While the two levels of government have agreed on a plan, Tim Houston says the feds do not have the same sense of urgency to get to work as soon as possible.
Speaking on his regular monthly interview on Six Rivers Radio yesterday, the Premier said we will go it alone if necessary and worry about collecting the federal share later.
Houston says there is ample precedent and aspects of law that suggest the federal government is responsible for 100% of the cost, estimated at $400 million.
He said without the federal support, the Province would postpone other projects to get this job done.
The dykes and flooding control system was hand built by Acadian settlers nearly four hundred years ago. Rising sea levels and more intense storms now threaten the system on the main transportation corridor linking Nova Scotia with the rest of Canada.
The rebuilding plan was developed to prepare for rising sea levels, a crisis that federal officials believe offers ten years of leeway. However, Houston and most others close to the isthmus say the crisis is just one storm and one high tide away.

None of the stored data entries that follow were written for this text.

DFT results

Within r2SCAN+rVV10, a single Ru adatom on Mo(1 ML, pseudomorphic)/Ta(110) (remark: the added element's arrangement is assumed) is found to have a minimum adatom–Mo distance in the ground-state adsorption geometry of 2.37 Å, an adsorption height at the most stable site, measured from the clean surface's topmost atom of 1.18 Å, a q_Bader at the most stable adsorption site of -0.79 e and an absolute value of the Hirshfeld-projected spin moment on the adatom, most stable site of 0.00 μ_B.

the surface reaction RhCl(CO)2(ads) + O(ads) → RhCl(CO)(ads) + CO2(ads) on Rh(111) was studied in rev-vdW-DF2 (remark: the saddle is only one stage's, and another may be higher; a lower path, on which other bonds change too, may exist; DFT didn't follow the whole path), where its stretched Rh-C bond length in the TS geometry (bond breaking) equals 2.06 Å, its TS C···O distance (bond formation) equals 1.73 Å, its ν‡ (magnitude of the imaginary frequency, fixed slab) equals 361 cm⁻¹, its net charge on the adsorbate at the saddle point (Bader partitioning) equals -0.87 e and its zero-point energy correction to the forward activation energy equals -0.03 eV.

Within DLPNO-CCSD(T)/CBS//B3LYP-D4 plus ωB97M-V/SMD solvation, aqueous-phase Si–H scission of Si(OH)3-H by HF (3 extra explicit H2O, [etchant] = 1 M, associative pathway) (remark: this method missed its lab check; the change with temperature is unreliable) is found to have a log10 of the reaction rate per bond in 1/s from the Eyring equation at 80 °C with 1 M etchant of 0.0.

Within DFT (PBEsol), interstitial C at the asymmetric 40.5° grain boundary (5 -14 3)/(-5 -13 6) (Σ23) in bcc Mo (site ranked 78 of 82 from the most stable by a learned potential, 0.66 solute atoms per nm²) (remark: not checked against measurements) is found to have a segregation energy vs. lowest-energy bulk site in Mo (E_seg < 0: bound) of -0.14 eV.

Trichloro(cyclopentadienyl)hafnium adsorbed on a full inhibitor layer of bis(dimethylamino)dimethylsilane (bound by SiMe2(NMe2)2 + H* → SiC4H12N* + C2H7N; 1.7 per nm²), less one molecule per cell, on amorphous HfO2 with 6.7 OH per nm² (1.19 nm² cell) was studied in rev-vdW-DF2//r2SCAN+rVV10 (remark: not checked against measurements; includes a rearrangement of the surface; one patch of a glass that a learned potential made), where its molecular adsorption energy (negative if bound) equals -0.98 eV.

Within r2SCAN+rVV10, the reaction [C2H5O]* + Ru(EtCp)2 → EtCp* + [C2H5O]Ru(EtCp) (Ru(EtCp)2 = bis(ethylcyclopentadienyl)ruthenium) at a full inhibitor layer of ethanol (bound by EtOH → C2H5O* + ½ H2; 6.7 per nm²), less one molecule per cell, on TiN(100) (clean surface) (1.78 nm² periodic slab model) (remark: not checked against measurements; a lower path may exist; from a constrained structure, not a true saddle; its electronic state is in doubt) is found to have an activation energy E_a referenced to the adsorbed state of 5.89 eV.

CH3N(CH3)CHCH2 adsorbed on Al/Ni-terminated NiAl(110) was studied in rev-vdW-DF2 (remark: this method missed its lab check), where its E_ad (negative = bound) equals -0.94 eV and its formation energy taking CH4(g), NH3(g) and H2(g) as reference states equals 3.48 eV.

Within r2SCAN meta-GGA, the •Si≡C3 defect near the interface of SiO2 on polar-face 4H-SiC in model 2 (0.7 Å into the 4H-SiC from interface 1, the Si face, (0001), of 4H-SiC against SiO2, total charge 0, reaction: Si• + H2 → Si-H + H) (remark: one path at one site in one model; the same calculation in HSE06 missed its lab check) is found to have a forward barrier height of 0.58 eV.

Officials note that we dodged that bullet during Hurricane Dorian and again with Hurricane Fiona. They say that had either storm hit land during a regular high tide, it would have been catastrophic.
Local officials fear that with the increasing frequency of major storms, it is not if but when one comes ashore on the isthmus during one of the twice daily high tides. Flooding would extend to ,parts of Amherst and to Sackville, New Brunswick. The train and truck link would be breached and more than $50 million in commercial traffic would stop indefinitely.
It would only be a matter of days before Nova Scotia grocery shelves would be bare, while other essentials entering Canada from the Port of Halifax would be stalled on the dock, unable to get to the rest of Canada.
It is that crucial link to Canada that makes the project a federal responsibility, one accepted by the Trudeau government, but without the sense of urgency felt in the region.